Skip to content

arXiv/arxiv-classifier

Repository files navigation

arxiv-classifier

How to Train

nb = ArticleClassifier(dbpath='/path/to/db')
fn = nb.create_input_file(metadata)
nb.train(fn)
nb.save()
   

How to Classify

nb = ArticleClassifier(dbpath='/path/to/db')
nb.load()
fn = nb.create_input_file(metadata)
classes = nb.classify(fn)

In these examples, metadata should be a List of Dict where the Dict are in the format given below. The file name paths are relative to the current machine (on the local file system):

{
  "id": "1704.00222",
  "categories": ["cs.NM", "hep-th"],
  "filename": "/path/to/file.txt"
}

Trained Models

Trained model for use by arXiv staff can be found at s3://arxiv-classifier-models

ULMFiT classifier

Training

See experiments directory for training and evaluation notebooks.

Models

The ULMFiT and SentencePiece model files can be downloaded here.
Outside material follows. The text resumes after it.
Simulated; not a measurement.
{"formula": "TiTa3Al2C2", "space_group": "P3m1", "property": "orbital make-up of the electronic states", "method": {"name": "r²SCAN, with Löwdin's projections of the states", "program": "our DFT code", "known_error": "In our tests on 61 crystals, our DFT code and VASP agreed within 0.05 eV on a centre and 1 point on a share nine times in ten, but another choice of orbitals often changes a share by 10 to 60% of itself, and typically moves a centre by 0.1 eV, or by 0.3 for an early metal's d and 0.7 for a metal's p."}, "notes": ["Our DFT code projects the states on free atoms' orbitals, made orthogonal by Löwdin's method, and our own script averages over energy, so counts and shares are approximate.", "A shell's centre is the mean energy of the middle 80% of its filled states, over all its element's atoms, and its marks are the means around their 10% and 90% points. Its count includes its share of the bonds, so a formally empty shell has one too.", "Energies are from the Fermi level, and states are counted down to −17 eV. A shell may have gaps between its marks, so its centre is a mean and needn't be a level. Weight in a distant band can pull a mark far out, and the centre too.", "Densities of states are of both spins, and are converged to about 5%, except beside narrow peaks and in dips. Those at the Fermi level are averaged over about 0.1 eV, so beside a steep edge they take in its tail.", "The rest of the states lies in shells that aren't named, such as most elements' outer s, or in no orbital, as between the atoms. Most metals' empty p shells aren't projected on, so their neighbours' counts and shares take in part of that weight.", "These states are calculated without spin–orbit coupling, which would split Ta 5d."], "values": {"filled_shells": {"Ti 3d": {"electrons_per_atom": 2.8, "centre_eV": -2.5, "lower_mark_eV": -6.5, "upper_mark_eV": -0.4}, "Ta 5d": {"electrons_per_atom": 3.9, "centre_eV": -3.45, "lower_mark_eV": -8.2, "upper_mark_eV": -0.9}, "Al 3p": {"electrons_per_atom": 2.3, "centre_eV": -3.25, "lower_mark_eV": -7.1, "upper_mark_eV": -1.3}, "C 2p": {"electrons_per_atom": 3.3, "centre_eV": -4.75, "lower_mark_eV": -6.7, "upper_mark_eV": -2.8}}, "states_at_the_fermi_level_per_eV_per_atom": 0.34, "mean_states_per_eV_per_atom_in_ranges_from_the_fermi_level": {"−1.5 to 0 eV": 0.37, "−0.3 to 0 eV": 0.33, "0 to 0.3 eV": 0.31, "0 to 1.5 eV": 0.44}, "shares_at_the_fermi_level_percent": {"Ta 5d": 53, "Ti 3d": 29, "Al 3p": 9, "C 2p": 5, "the rest": 5}, "states_at_the_fermi_level_per_eV_per_atom_of_its_element": {"Ti 3d": 0.77, "Ta 5d": 0.47, "Al 3p": 0.12, "C 2p": 0.061}}, "structure": {"cell": {"a": 3.065, "c": 13.911}, "sites": [["Ti", "1a", 0, 0, 0], ["Ta", "1a", 0, 0, 0.3229], ["Ta", "1b", "1/3", "2/3", 0.5037], ["Ta", "1b", "1/3", "2/3", 0.8257], ["Al", "1a", 0, 0, 0.6647], ["Al", "1b", "1/3", "2/3", 0.1609], ["C", "1c", "2/3", "1/3", 0.4131], ["C", "1c", "2/3", "1/3", 0.9174]], "relaxed_in": "r²SCAN", "starting_structure": "a calculated one from the Open Quantum Materials Database"}, "ground_state": {"method": "r²SCAN", "program": "our DFT code", "energy_above_hull_meV_per_atom": 9, "magnetic_order": "none"}, "notes_on_the_results": {"notes": ["Within 1.5 eV of the Fermi level the density of states, per eV and atom and averaged over about 0.1 eV, is highest (0.91) at the upper end of that range. Within 1.5 eV of the Fermi level it is lowest (0.23) at −0.65 eV."]}, "run_times": {"this_property": ["Our DFT code, r²SCAN single point with density of states (8 atoms, 507 k-points, 3,125-point k-mesh for the density of states): 21 s on 16 vCPUs (AMD EPYC)."]}}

Make sure CLASSIFIER_PATH configuration parameter points to models/abstracts-classifier.pkl and that CLASSIFIER_TYPE equals ulmfit.

Testing

To test the service locally you can run it with

FLASK_APP=classifier.test_app flask run --port 9999

and make a request:

curl -s -H "Content-Type: application/json" -X POST http://localhost:9999/classify \
    --data '{"title":"P = NP", "abstract": "We prove that P = NP for N = 1 or P = 0.", "primary": "cs.SE"}'

[{"category":"cs.CC","probability":0.8264293074607849},{"category":"cs.DS","probability":0.1285623162984848},...]

The primary is optional.

Both the input and output format are not yet compatible with the Naive Bayes classifier.